Why was a 51-year-old man in a cheap motel room with a 16-year-old girl at all? Did he notice what Ramapo police say were noticeable facial injuries from a beating that occurred prior to visiting Taylor's room and still proceeded with the act? And what about the New York Daily News report, based on police sources, that the girl resisted the act?
"We don't know if this was the first time she's been asked to do such a thing," said Ramapo supervisor Christopher St. Lawrence. "We don't know if it was against her will."
According to police, Taylor was most adamant in making sure they didn't think he beat the girl. There was no evidence of drug use according to Chief Brower, although "there was a bottle of alcohol" in the room.
Taylor is being charged with third-degree rape, or statutory rape, which says a child is incapable of consenting with an adult. Police say it was intercourse but wouldn't detail any physical evidence.
If there was sexual contact then there is no "he said, she said," no level of consent and no ignorance of age allowed. You're essentially just guilty. "Ignorance is not an excuse to an individual's age," Chief Brower said.
The maximum prison sentence is four years, according to Brower. Taylor is also being charged with patronizing a prostitute, a misdemeanor that carries a maximum of one year in prison.
The story is sad on every level and that isn't to downplay the charges against Taylor. If guilty he deserves no sympathy. If he did it, his substance-abuse problems should grant him no leniency. The girl is the only possible victim here.
That said, Taylor spent his life fighting the toughest of demons. He's admitted using cocaine during as early as his second season with the Giants. He was suspended multiple times from the league for failing drug tests. In his autobiographies he told stories of nights with prostitutes, binge drinking and a drug addiction that went so far that, "at times I'd be standing in the huddle. And instead of thinking what defense we were playing I'd be thinking about smoking crack after the game."
Despite this he played football at a level few have ever achieved. His ability to rush the passer from the edge changed the way the NFL played both defense and offense, ushering in a new era of the game.
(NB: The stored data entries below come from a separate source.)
Simulation summary

Formula & Symmetry & Case & Functional & Remark & Result \\
\hline
MgCd2Se2Te & P3m1, trigonal & - & PBE+D3 & - & electron effective mass m* 0.09 m_e \\
Mg2CdZnSe4 & Pm, monoclinic & under uniaxial strain of -2% in the [100] direction & PET-MAD-S 1.6 (machine-learned potential) & without LO-TO splitting & highest-frequency Γ mode without LO–TO splitting 297 cm-1 \\
Ti2IrPtSi4 & Pm, monoclinic & under uniaxial strain of +0.5% in the [010] direction & DFT-PBE & - & maximum distance from Ti to its first-shell neighbors 2.797 Å; average transverse strain -0.169 % \\
L12 Ni3Ge & - & pressure: 2 GPa & AM05 & without LO-TO splitting & highest-frequency Γ mode without LO–TO splitting 328 cm-1 \\
In6GaTe6Se & R3m, rhombohedral & - & PET-MAD-S 1.6 (machine-learned potential) & - & min. optical phonon freq. at Γ (imag. as negative) 22.51 cm-1 \\
ordered Ge0.5Si2.5N4 & R-3m, rhombohedral & - & HSE06@PBE & - & calculated minimum vertical band gap 3.753 eV \\
ordered Sn0.6Ge0.1Si0.3 & Cm, monoclinic & - & SevenNet-0 (machine-learned potential) & - & formation energy from the elements 0.11 eV/atom \\
WTiO4 & Cmmm, orthorhombic & (001) biaxial strain, ε = +0.75% & DFT-PBEsol & - & near-Fermi-level density of states (DOS, window half-width ≈ 0.2 eV) 0.585 states/eV per atom; strain energy per atom 1.440 meV atom⁻¹; average of the two in-plane principal stresses (tension taken as positive) 3.220 GPa \\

Within DFT-r2SCAN, neutral antisite lanthanum on the iron sublattice (7-fold site) in LaFe3Ge2 (P6_3/mmc) (36-atom cell, from the pure elements) is found to have a defect formation energy of 2.37 eV.

A neutral Rh-on-Cu antisite in LaRh2Cu4 (I4/mmm) (28-atom cell, from the pure elements) was studied in DFT-PBEsol, where its defect formation energy equals -0.18 eV.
formula; symmetry; method; remark; electron effective mass m* [m_0]
HgSe₂Zn; P3m1; DFT-r2SCAN; doubtful: the gap is so narrow that the bands may be inverted; 0.03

Calculations on intermetallic AgSn₂ (I4/mcm, no. 140) with PET-OMAD-S (machine-learned potential) yield a volume of 22.8 Å³ per atom.

With DFT (PBEsol), we obtain for the barium cadmium sulfide BaCd₃S₄ (P4/mmm, no. 123) (at 2 GPa) a volume of 22.4 Å³ per atom.

Calculations on intermetallic ScZr₂Zn₆ (P6/mmm, no. 191) with AM05 yield a density of states within about 0.2 eV of the Fermi level of 0.708 states/eV per atom.

Calculations on Sr2AlVO6 (Fm-3m) with PET-MAD-S 1.6 (machine-learned potential) yield a lowest optical phonon at the zone centre (negative if imaginary) of 143.9 cm⁻¹.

{"compound": "HfO2: monoclinic HfO2 with 1 F, 1 La and 1 O added, and 1 Hf removed, in charge state −2, structure aca6ce", "method": "r2SCAN", "energy relative to the starting structure [eV]": 0.34}
{"compound": "Si: the Si(001) surface with 1 B, 2 P and 2 H added, and 2 Si removed, structure 9cba28", "method": "r2SCAN", "energy relative to the starting structure [eV]": -2.38}
{"compound": "GaN: GaN with 1 F, 1 Mg and 2 H added, and 1 Ga and 1 N removed, in charge state +1, structure 4ea67d", "method": "PBEsol", "energy relative to the starting structure [eV]": -1.87}
{"compound": "SiC: 4H-SiC with 1 C and 2 N added, structure 2aacc4", "method": "PBEsol", "energy relative to the starting structure [eV]": -1.32}
{"compound": "AlN: AlN with 2 Ge added, and 2 Al and 1 N removed, in charge state +1, structure a0e9ae", "method": "PBEsol", "energy relative to the starting structure [eV]": -1.28}
{"compound": "Al2O3: the α-Al2O3(0001) surface with 2 F, 2 O and 2 H added, structure e4a5ef", "method": "PBEsol", "energy relative to the starting structure [eV]": -0.51}
{"compound": "SiO2: α-quartz with 1 O and 1 H added, in charge state +1, structure 42fbfe", "method": "r2SCAN", "energy relative to the starting structure [eV]": -0.12}
{"compound": "Ru: the Ru(0001) surface with 4 Cl added, structure 0af9be", "method": "r2SCAN", "energy relative to the starting structure [eV]": -2.97}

Calculated properties

Calculations on ordered GeS0.25Se0.5Te0.25 (P4mm) with r2SCAN yield a volume of 23.6 Å³/atom.

With PET-OMat-S (machine-learned potential), we obtain for Au3VY2 (R-3m) a volume of 20.8 Å³/atom.

Calculations on PbAl2Co2Si (Imma) with r2SCAN yield a volume of 15.5 Å³/atom.

Calculations on Al3Ga2InAs4Sb2 (Cm) (ε_[100] = +1.5%, uniaxial) with PET-OMAD-S (machine-learned potential) yield a volume of 25.8 Å³/atom.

## Au3 Cu1 Mn2 in P4/mmm
LDA (VWN) results
net magnetic moment: 0.00 μB per atom

## Mo1 Nb1 Se1 Te3 in P3m1, -1.5% biaxial strain in the (0001) plane
r2SCAN meta-GGA results
net magnetic moment: 0.14 μB per atom

## Ga3 Ge1 Ti4 Y4 in I4mm
DFT (PBEsol) results
remark: doubtful
net magnetic moment: 0.03 μB per atom

## ordered CoNiGe0.5Si0.5 in P4mm
DFT (PBEsol) results
net magnetic moment: 0.12 μB per atom

## Ni1 O3 Si1 in R-3
HSEsol results
net magnetic moment: 0.40 μB per atom

## CrHfAs2 in P-3m1
HSE06 hybrid DFT results
net magnetic moment: 0.00 μB per atom

## Ca2RuZnO6 in I4/m
HSE06 hybrid DFT results
net magnetic moment: 0.20 μB per atom

## Fe1 Pd5 in P-62m
rSCAN results
net magnetic moment: 0.82 μB per atom

## Ca4 Cd1 Cu1 O6 in C2/m
r2SCAN meta-GGA results
net magnetic moment: 0.08 μB per atom

## ErSF in P4/nmm
HSE06 hybrid DFT results
remark: not the ground state
net magnetic moment: 1.00 μB per atom

## CrSiTe3 in R-3
HSE06+D3(BJ) results
net magnetic moment: 0.60 μB per atom
experiment: saturation moment per atom = 0.56 μB (single crystal, 2 K, vibrating sample magnetometry)

## Ce1 Sc1 Si1 in I4/mmm, -1% biaxial strain in the (001) plane
r2SCAN+SOC results
net magnetic moment: 0.62 μB per atom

DFT results

Task: estimate the PBE+D3(BJ) result for CdSnS3 [R3m] (-3% uniaxial strain along [1-100]).
Answer: density of states within about 0.2 eV of the Fermi level 0.254 states/eV per atom, energy relative to the unstrained cell 3.368 meV/atom and uniaxial stress, positive in tension -1.714 GPa

Q: What does PBEsol give for ordered Ge0.375Si0.625 [P3m1]?
A: The lattice constant a is 3.883 Å, the lattice constant c is 12.83 Å, the density is 3.551 g/cm³ and the mean distance to the nearest neighbour is 2.380 Å.

Q: What does WC give for half-Heusler ZrCoBi (under uniaxial strain of -0.75% in the [110] direction)?
A: The computed smallest direct gap is 1.720 eV.

Task: estimate the PBE result for Mn3 Si1 Ti2 [P6_3/mmc].
Answer: lattice constant a 4.765 Å and lattice constant c 7.794 Å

He was a first team All-Pro in each of his first nine seasons in the league and led New York to two Super Bowl titles.
Post-retirement he lived in what he described as near "crack houses" and saw his life spiral further and further away from the fame, riches and adulation he earned by terrorizing quarterbacks.
"I saw coke as the only bright spot in my future," Taylor wrote.
For the last decade or so, he was supposedly clean and rehabilitated, which his attorney reasserted during the arraignment. "He's been stone cold sober for 12 years," his attorney said. "That was the old Lawrence Taylor. This is the new Lawrence Taylor."
Now comes this though, an ugly crime that reminds everyone of that old Lawrence Taylor, only worse.
This will cast LT in a new light, although who knows how old all the other prostitutes in his life were, how those encounters went down. Prostitution is a nasty business, mostly a crime of intimidation and abuse that is a long way from how the movies depict it. Taylor was always allowed to joke about hiring women though, even saying he'd send working girls to the hotel rooms of opponents the night before Giants games in an effort to "distract" them.
The girl this time was a recent runaway, according to police. She said she was driven to Taylor's motel room at 1 a.m. by 36-year-old Rasheed Davis, who police call her "pimp." On the ride back to the Bronx she texted her uncle who called the New York City Police Department. They went and saved the girl and arrested Davis. The girl is now reunited with her uncle, who had reported her missing in March.
At 3:43 a.m., police went to Taylor's room and arrested Taylor without incident.
In the wake of this news is a litany of people who had stood behind him for so many years: his family, the Giants and the NFL itself, which always pushed his Hall of Fame candidacy by arguing that his personal problems shouldn't matter.
For most of his life, it didn't. Just being LT was enough. Those days are over.